Am 28.03.2014 14:39, schrieb Petr Lautrbach:
> On 03/20/2014 08:05 PM, Lennart Poettering wrote:
>> On Thu, 20.03.14 12:20, Stephen John Smoogen (smooge at gmail.com) wrote:
>>
>>>> I doubt there are many people even using them anymore, firewalls are
>>>> more comprehensive and a lot more powerful, and while every admin knows
>>>> firewalls, I figure only very few know tcpd/tcpwrap, and even fewer ever
>>>> actively make use of them...
>>>>
>>>>
>>> Actually they are used quite a bit in various service worlds.
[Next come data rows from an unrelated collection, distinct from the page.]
Na -1.988 1.908 11.974
In -15.916 5.431 12
In -11.937 5.431 12
In -7.957 5.431 12
In -3.978 5.431 12
Se -13.928 4.356 13.57
Se -9.949 4.356 13.57
Se -5.969 4.356 13.57
Se -1.99 4.356 13.57
Se -11.938 0.382 13.682
Se -7.959 0.382 13.682
Se -3.98 0.382 13.682
Se 0 0.382 13.682
Na -11.938 2.913 15.261
Na -7.959 2.913 15.261
Na -3.98 2.913 15.261
Na 0 2.913 15.261
In -13.928 6.548 15.261
In -9.949 6.548 15.261
In -5.969 6.548 15.261
In -1.99 6.548 15.261
Se -11.938 5.445 16.839
Se -7.959 5.445 16.839
Se -3.98 5.445 16.839
Se 0 5.445 16.839
Se -13.928 1.471 16.952
Se -9.949 1.471 16.952
Se -5.969 1.471 16.952
Se -1.99 1.471 16.952
In -11.938 0.367 18.531
In -7.959 0.367 18.531
In -3.98 0.367 18.531
In 0 0.367 18.531
Na -13.928 4.003 18.531
Na -9.949 4.003 18.531
Na -5.969 4.003 18.531
Na -1.99 4.003 18.531
Se -13.928 6.534 20.109
Se -9.949 6.534 20.109
Se -5.969 6.534 20.109
Se -1.99 6.534 20.109
Se -11.938 2.56 20.222
Se -7.959 2.56 20.222
Se -3.98 2.56 20.222
Se 0 2.56 20.222
In -13.928 1.457 21.8
In -9.949 1.457 21.8
In -5.969 1.457 21.8
In -1.99 1.457 21.8
Na -11.938 5.092 21.8
Na -7.959 5.092 21.8
Na -3.98 5.092 21.8
Na 0 5.092 21.8
Se -11.938 0.353 23.379
Se -7.959 0.353 23.379
Se -3.98 0.353 23.379
Se 0 0.353 23.379
Se -13.928 3.65 23.491
Se -9.949 3.65 23.491
Se -5.969 3.65 23.491
Se -1.99 3.65 23.491
In -15.91 2.538 25.044
In -7.968 2.537 25.044
In -11.939 2.548 25.073
In -3.979 2.57 25.069
Na -13.925 6.118 25.063
Na -9.955 6.117 25.063
Na -5.955 6.136 25.077
Na -2.005 6.137 25.079
Se -13.943 1.448 26.633
Se -9.935 1.447 26.632
Se -5.983 1.43 26.592
Se -1.976 1.435 26.594
Se -3.981 4.734 26.795
Se -15.881 4.645 26.854
Se -11.94 4.571 26.897
Se -8 4.64 26.854
Na -11.939 7.144 27.719
Na -15.837 7.173 27.914
Na -8.04 7.168 27.907
Na -3.978 0.173 28.141
In -5.968 3.578 28.408
In -1.993 3.585 28.411
In -13.998 3.589 28.624
In -9.886 3.585 28.624
Se -6.779 0.763 30.173
Se -1.208 0.761 30.171
Se -11.953 0.86 30.228
Se -3.993 5.469 30.266
Mo -5.344 3.158 31.121
Mo -2.64 3.156 31.121
Mo -7.88 3.09 31.236
Mo -0.105 3.092 31.235
Mo -13.296 3.144 31.321
Mo -10.606 3.147 31.319
Hf -14.619 0.396 31.485
Hf -9.288 0.397 31.483
Hf -11.954 5.731 31.479
Hf -3.994 0.518 31.605
Hf -6.597 5.763 31.558
Hf -1.391 5.763 31.558
Mo -14.601 4.89 32.58
Mo -9.305 4.89 32.58
Mo -6.672 1.339 32.73
Mo -1.316 1.339 32.729
Mo -11.953 1.305 32.771
Mo -3.994 4.84 32.784
Hf -14.603 2.211 34.037
Hf -9.303 2.212 34.036
Hf -3.994 2.215 34.096
Hf -11.953 3.995 34.081
Hf -6.65 3.981 34.061
Hf -1.338 3.981 34.061
Mo -15.916 6.714 34.062
Mo -13.289 6.716 34.062
Mo -10.618 6.718 34.062
Mo -7.991 6.713 34.062
Mo -5.332 6.747 34.109
Mo -2.656 6.747 34.109
Mo -1.34 1.28 35.45
Mo -14.613 4.91 35.428
Mo -9.293 4.91 35.428
Mo -3.994 4.908 35.449
Mo -11.953 1.278 35.454
Mo -6.648 1.28 35.45
Hf -14.606 0.367 36.803
Hf -9.3 0.367 36.803
Hf -3.994 0.367 36.803
Mo -13.279 3.09 36.803
Mo -10.627 3.092 36.804
Mo -7.973 3.09 36.803
Mo -5.321 3.092 36.804
Mo -2.667 3.09 36.803
Mo -0.014 3.092 36.804
Hf -11.953 5.817 36.803
Hf -6.647 5.817 36.803
Hf -1.341 5.817 36.803
Mo -11.953 1.274 38.162
Mo -6.647 1.274 38.162
Mo -1.341 1.274 38.162
Mo -14.605 4.908 38.162
Mo -9.299 4.908 38.162
Mo -3.993 4.908 38.162
Hf -14.606 2.182 39.51
Hf -9.3 2.182 39.51
Hf -3.994 2.182 39.51
Hf -11.953 4.009 39.51
Hf -6.647 4.009 39.51
Hf -1.341 4.009 39.51
Mo -13.278 6.728 39.494
Mo -10.625 6.727 39.492
Mo -7.972 6.728 39.494
Mo -5.319 6.727 39.492
Mo -2.666 6.728 39.494
Mo -0.013 6.727 39.492
Mo -11.95 1.258 40.842
Mo -6.644 1.258 40.842
Mo -1.338 1.258 40.842
Mo -14.605 4.928 40.841
Mo -9.299 4.928 40.841
Mo -3.993 4.928 40.841
Hf -14.601 0.36 42.17
Hf -9.295 0.36 42.17
Hf -3.989 0.36 42.17
Mo -13.279 3.092 42.222
Mo -10.624 3.088 42.226
Mo -7.973 3.092 42.222
Mo -5.318 3.088 42.226
Mo -2.667 3.092 42.222
Mo -0.012 3.088 42.226
Hf -11.949 5.829 42.164
Hf -6.643 5.829 42.164
Hf -1.337 5.829 42.164
Mo -11.947 1.24 43.375
Mo -6.641 1.24 43.375
Mo -1.335 1.24 43.375
Mo -14.595 4.939 43.37
Mo -9.289 4.939 43.37
Mo -3.983 4.939 43.37

The strained slab of Fd-3m HfMo2(110) alone (30 Hf and 60 Mo atoms), relaxed in r2SCAN+rVV10:
90
Lattice="0 7.27 0 -15.918 0 0 0 0 25.6" pbc="T T F"
Mo -13.269 3.074 6.818
Mo -10.617 3.093 6.816
Mo -7.967 3.072 6.817
Mo -5.308 3.094 6.819
Mo -2.657 3.073 6.815
Mo -0.007 3.095 6.817
Hf -14.607 0.398 6.921
Hf -9.301 0.397 6.921
Hf -3.995 0.397 6.921
Hf -11.954 5.769 6.921
Hf -6.648 5.768 6.921
Hf -1.342 5.769 6.921
Mo -11.953 1.283 8.067
Mo -6.648 1.283 8.066
Mo -1.342 1.282 8.068
Mo -14.606 4.883 8.066
Mo -9.3 4.884 8.068
Mo -3.994 4.884 8.067
Hf -14.607 2.204 9.45
Hf -9.301 2.204 9.449
Hf -3.994 2.204 9.45
Hf -11.954 3.962 9.45
Hf -6.648 3.962 9.45
Hf -1.342 3.962 9.45
Mo -13.283 6.716 9.466
Mo -10.63 6.72 9.466
Mo -7.977 6.717 9.466
Mo -5.324 6.72 9.466
Mo -2.671 6.716 9.466
Mo -0.018 6.72 9.466
Mo -11.954 1.263 10.842
Mo -6.649 1.263 10.841
Mo -1.343 1.263 10.842
Mo -14.608 4.903 10.842
Mo -9.302 4.903 10.842
Mo -3.996 4.903 10.842
Hf -14.607 0.359 12.189
Hf -9.301 0.359 12.189
Hf -3.995 0.359 12.189
Mo -13.28 3.082 12.188
Mo -10.628 3.084 12.189
Mo -7.974 3.082 12.188
Mo -5.322 3.084 12.189
Mo -2.668 3.082 12.188
Mo -0.016 3.084 12.189
Hf -11.954 5.809 12.189
Hf -6.648 5.809 12.189
Hf -1.342 5.809 12.189
Mo -11.954 1.266 13.547
Mo -6.648 1.266 13.547
Mo -1.342 1.266 13.547
Mo -14.607 4.9 13.548
Mo -9.301 4.9 13.548
Mo -3.995 4.9 13.548
Hf -14.608 2.174 14.896
Hf -9.302 2.174 14.896
Hf -3.996 2.174 14.896
Hf -11.955 4.001 14.895
Hf -6.649 4.001 14.895
Hf -1.343 4.001 14.895
Mo -13.28 6.72 14.879
Mo -10.626 6.719 14.877
Mo -7.974 6.72 14.879
Mo -5.32 6.719 14.877
Mo -2.668 6.72 14.879
Mo -0.014 6.719 14.877
Mo -11.952 1.251 16.227
Mo -6.646 1.251 16.227
Mo -1.34 1.251 16.227
Mo -14.606 4.92 16.226
Mo -9.3 4.92 16.226
Mo -3.994 4.92 16.226
Hf -11.951 5.821 17.55
Hf -6.645 5.821 17.55
Hf -1.339 5.821 17.55
Hf -14.603 0.353 17.555
Hf -9.297 0.353 17.555
Hf -3.991 0.353 17.555
Mo -13.28 3.085 17.607
Mo -10.625 3.08 17.611
Mo -7.974 3.085 17.607
Mo -5.319 3.08 17.611
Mo -2.668 3.085 17.607
Mo -0.013 3.08 17.611
Mo -11.948 1.232 18.76
Mo -6.642 1.232 18.76
Mo -1.336 1.232 18.76
Mo -14.596 4.931 18.755
Mo -9.29 4.931 18.755
Mo -3.984 4.931 18.755

The interface (30 Hf, 28 In, 60 Mo, 28 Na and 56 Se atoms), relaxed in r2SCAN+rVV10:
202
Lattice="0 7.27 0 -15.918 0 0 0 0 50.4" pbc="T T F"
Se -15.892 5.424 6.998
Se -11.913 5.424 6.998
Se -7.933 5.424 6.998
Se -3.954 5.424 6.998
Na -15.91 0.602 8.606
Na -11.93 0.602 8.606
Na -7.951 0.602 8.606
Na -3.971 0.602 8.606
In -13.907 4.713 8.561
In -9.927 4.713 8.561
In -5.948 4.713 8.561
In -1.968 4.713 8.561
Se -11.944 3.268 10.041
Se -7.964 3.268 10.041
Se -3.985 3.268 10.041
Se -0.005 3.268 10.041
Se -13.923 6.663 10.405
Se -9.943 6.663 10.405
Se -5.964 6.663 10.405
Se -1.984 6.663 10.405
Na -13.927 1.908 11.844
Na -9.947 1.908 11.844
Na -5.968 1.908 11.844
Na -1.988 1.908 11.844
In -15.916 5.431 11.871
In -11.937 5.431 11.871
In -7.957 5.431 11.871
In -3.978 5.431 11.871
Se -13.928 4.356 13.44
Se -9.949 4.356 13.44
Se -5.969 4.356 13.44
Se -1.99 4.356 13.44
Se -11.938 0.382 13.553
Se -7.959 0.382 13.553
Se -3.98 0.382 13.553
Se 0 0.382 13.553
Na -11.938 2.913 15.131
Na -7.959 2.913 15.131
Na -3.98 2.913 15.131
Na 0 2.913 15.131
In -13.928 6.548 15.131
In -9.949 6.548 15.131
In -5.969 6.548 15.131
In -1.99 6.548 15.131
Se -11.938 5.445 16.71
Se -7.959 5.445 16.71
Se -3.98 5.445 16.71
Se 0 5.445 16.71
Se -13.928 1.471 16.822
Se -9.949 1.471 16.822
Se -5.969 1.471 16.822
Se -1.99 1.471 16.822
In -11.938 0.367 18.401
In -7.959 0.367 18.401
In -3.98 0.367 18.401
In 0 0.367 18.401
Na -13.928 4.003 18.401
Na -9.949 4.003 18.401
Na -5.969 4.003 18.401
Na -1.99 4.003 18.401
Se -13.928 6.534 19.979
Se -9.949 6.534 19.979
Se -5.969 6.534 19.979
Se -1.99 6.534 19.979
Se -11.938 2.56 20.092
Se -7.959 2.56 20.092
Se -3.98 2.56 20.092
Se 0 2.56 20.092
In -13.928 1.457 21.671
In -9.949 1.457 21.671
In -5.969 1.457 21.671
In -1.99 1.457 21.671
Na -11.938 5.092 21.671
Na -7.959 5.092 21.671
Na -3.98 5.092 21.671
Na 0 5.092 21.671
Se -11.938 0.353 23.249
Se -7.959 0.353 23.249
Se -3.98 0.353 23.249
Se 0 0.353 23.249
Se -13.928 3.65 23.362
Se -9.949 3.65 23.362
Se -5.969 3.65 23.362
Se -1.99 3.65 23.362
In -15.885 2.529 24.935
In -11.939 2.539 24.947
In -7.995 2.528 24.936
Na -6.031 6.134 24.878
Na -1.93 6.134 24.876
In -3.982 2.467 24.958
Na -13.932 6.17 24.963
Na -9.947 6.171 24.965
Se -13.926 1.449 26.447
Se -9.955 1.449 26.449
Se -5.928 1.318 26.491
Se -2.038 1.319 26.491
Se -7.818 4.626 26.666
Se -0.145 4.626 26.666
Se -11.941 4.868 26.675
Na -7.786 7.137 27.793
Na -0.177 7.138 27.785
Se -3.982 4.063 28.099
In -13.844 3.864 28.283
In -10.038 3.866 28.282
Na -11.945 0.757 28.429
Na -3.984 7.079 28.372
In -6.704 2.925 28.641
In -1.262 2.926 28.641
Se -14.241 6.863 29.649
Se -9.652 6.861 29.648
Mo -3.983 2.722 30.241
Se -6.295 5.795 30.335
Se -1.679 5.796 30.336
Mo -14.727 2.42 30.46
Mo -9.164 2.419 30.46
Mo -7.885 0.417 31.547
Mo -0.092 0.419 31.547
Mo -5.285 0.598 31.529
Mo -2.694 0.6 31.525
Hf -11.948 3.14 31.647
Hf -6.648 3.197 31.646
Hf -1.328 3.199 31.647
Hf -14.583 4.998 31.62
Hf -9.313 4.997 31.618
Mo -13.185 0.461 31.728
Mo -10.709 0.461 31.727
Hf -3.988 5.083 31.7
Mo -3.989 2.363 32.947
Mo -11.948 5.887 32.937
Mo -6.691 5.936 32.948
Mo -1.286 5.938 32.948
Mo -14.604 2.28 32.958
Mo -9.291 2.279 32.958
Hf -6.631 1.374 34.285
Hf -1.347 1.374 34.285
Mo -13.276 4.117 34.315
Mo -10.62 4.117 34.315
Mo -7.972 4.116 34.322
Mo -5.316 4.141 34.324
Mo -2.662 4.142 34.324
Mo -0.006 4.117 34.322
Hf -14.618 6.835 34.309
Hf -9.278 6.835 34.309
Hf -3.989 6.876 34.284
Hf -11.948 1.383 34.364
Mo -14.611 2.297 35.68
Mo -9.285 2.296 35.679
Mo -3.989 2.318 35.676
Mo -11.948 5.923 35.704
Mo -6.633 5.949 35.685
Mo -1.345 5.95 35.685
Mo -13.274 0.487 37.045
Mo -10.622 0.489 37.046
Mo -7.968 0.487 37.045
Mo -5.316 0.489 37.046
Mo -2.662 0.487 37.045
Mo -0.01 0.489 37.046
Hf -11.948 3.214 37.045
Hf -6.642 3.214 37.045
Hf -1.336 3.214 37.045
Hf -14.601 5.034 37.045
Hf -9.295 5.034 37.045
Hf -3.989 5.034 37.045
Mo -14.602 2.309 38.392
Mo -9.296 2.309 38.392
Mo -3.99 2.309 38.392
Mo -11.95 5.94 38.383
Mo -6.644 5.94 38.383
Mo -1.339 5.94 38.383
Hf -11.95 1.38 39.733
Hf -6.644 1.38 39.733
Hf -1.338 1.38 39.733
Mo -13.26 4.15 39.742
Mo -10.638 4.151 39.741
Mo -7.954 4.15 39.742
Mo -5.332 4.151 39.741
Mo -2.648 4.15 39.742
Mo -0.026 4.151 39.741
Hf -14.602 6.857 39.757
Hf -9.296 6.857 39.757
Hf -3.99 6.857 39.757
Mo -14.601 2.292 41.039
Mo -9.295 2.292 41.039
Mo -3.989 2.292 41.039
Mo -11.945 5.951 41.213
Mo -6.639 5.951 41.213
Mo -1.333 5.951 41.213
Mo -10.663 0.418 42.447
Mo -5.357 0.418 42.447
Mo -0.051 0.418 42.447
Hf -11.948 3.122 42.371
Hf -6.642 3.122 42.371
Hf -1.336 3.122 42.371
Hf -14.599 4.976 42.35
Hf -9.293 4.976 42.35
Hf -3.987 4.976 42.35
Mo -13.225 0.421 42.451
Mo -7.919 0.421 42.451
Mo -2.613 0.421 42.451
Mo -14.6 2.268 43.497
Mo -9.294 2.268 43.497
Mo -3.988 2.268 43.497

The strained slab of Fd-3m HfMo2(110) alone (30 Hf and 60 Mo atoms), relaxed in r2SCAN+rVV10:
90
Lattice="0 7.27 0 -15.918 0 0 0 0 25.92" pbc="T T F"
Mo -14.61 2.241 6.423
Mo -9.304 2.241 6.423
Mo -3.998 2.241 6.423
Mo -13.255 0.405 7.524
Mo -10.659 0.405 7.525
Mo -7.949 0.405 7.525
Mo -5.353 0.405 7.525
Mo -2.643 0.405 7.525
Mo -0.047 0.405 7.525
Hf -11.957 3.114 7.639
Hf -6.651 3.114 7.639
Hf -1.345 3.114 7.639
Hf -14.61 4.946 7.629
Hf -9.304 4.946 7.629
Hf -3.998 4.946 7.629
Mo -11.957 5.925 8.778
Mo -6.651 5.925 8.778
Mo -1.345 5.925 8.778
Mo -14.61 2.252 8.944
Mo -9.304 2.252 8.944
Mo -3.998 2.252 8.944
Hf -11.957 1.312 10.231
Hf -6.651 1.312 10.231
Hf -1.345 1.312 10.231
Mo -13.275 4.078 10.249
Mo -10.64 4.078 10.249
Mo -7.969 4.078 10.249
Mo -5.334 4.078 10.249
Mo -2.663 4.078 10.249
Mo -0.028 4.078 10.249
Hf -14.61 6.781 10.219
Hf -9.304 6.781 10.219
Hf -3.998 6.781 10.219
Mo -14.61 2.226 11.62
Mo -9.305 2.226 11.62
Mo -3.998 2.226 11.62
Mo -11.957 5.878 11.599
Mo -6.651 5.878 11.599
Mo -1.345 5.878 11.599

Mainly for
>>> ssh and email for dealing with scanners. [DenyHosts is a boon in this
>>> area.] The reason for using a secondary tool is that depth of
>>> security.
>>
>> Well, all mails servers as well as sshd have much better ways to do
>> such filtering. sshd has "Match",  Postfix for example has
>> "smtpd_client_restrictions=", and so on.
> 
> I'd like to note that you can't just replace deny.hosts using Match block in sshd_config.
> 
> - using libwrap, a connection is dropped before the protocol version exchange so a client can't even check the server's
> identification string. While using Match block, a client and a server exchange id strings, negotiate the transport layer
> parameters, exchange keys and establish encrypted connection.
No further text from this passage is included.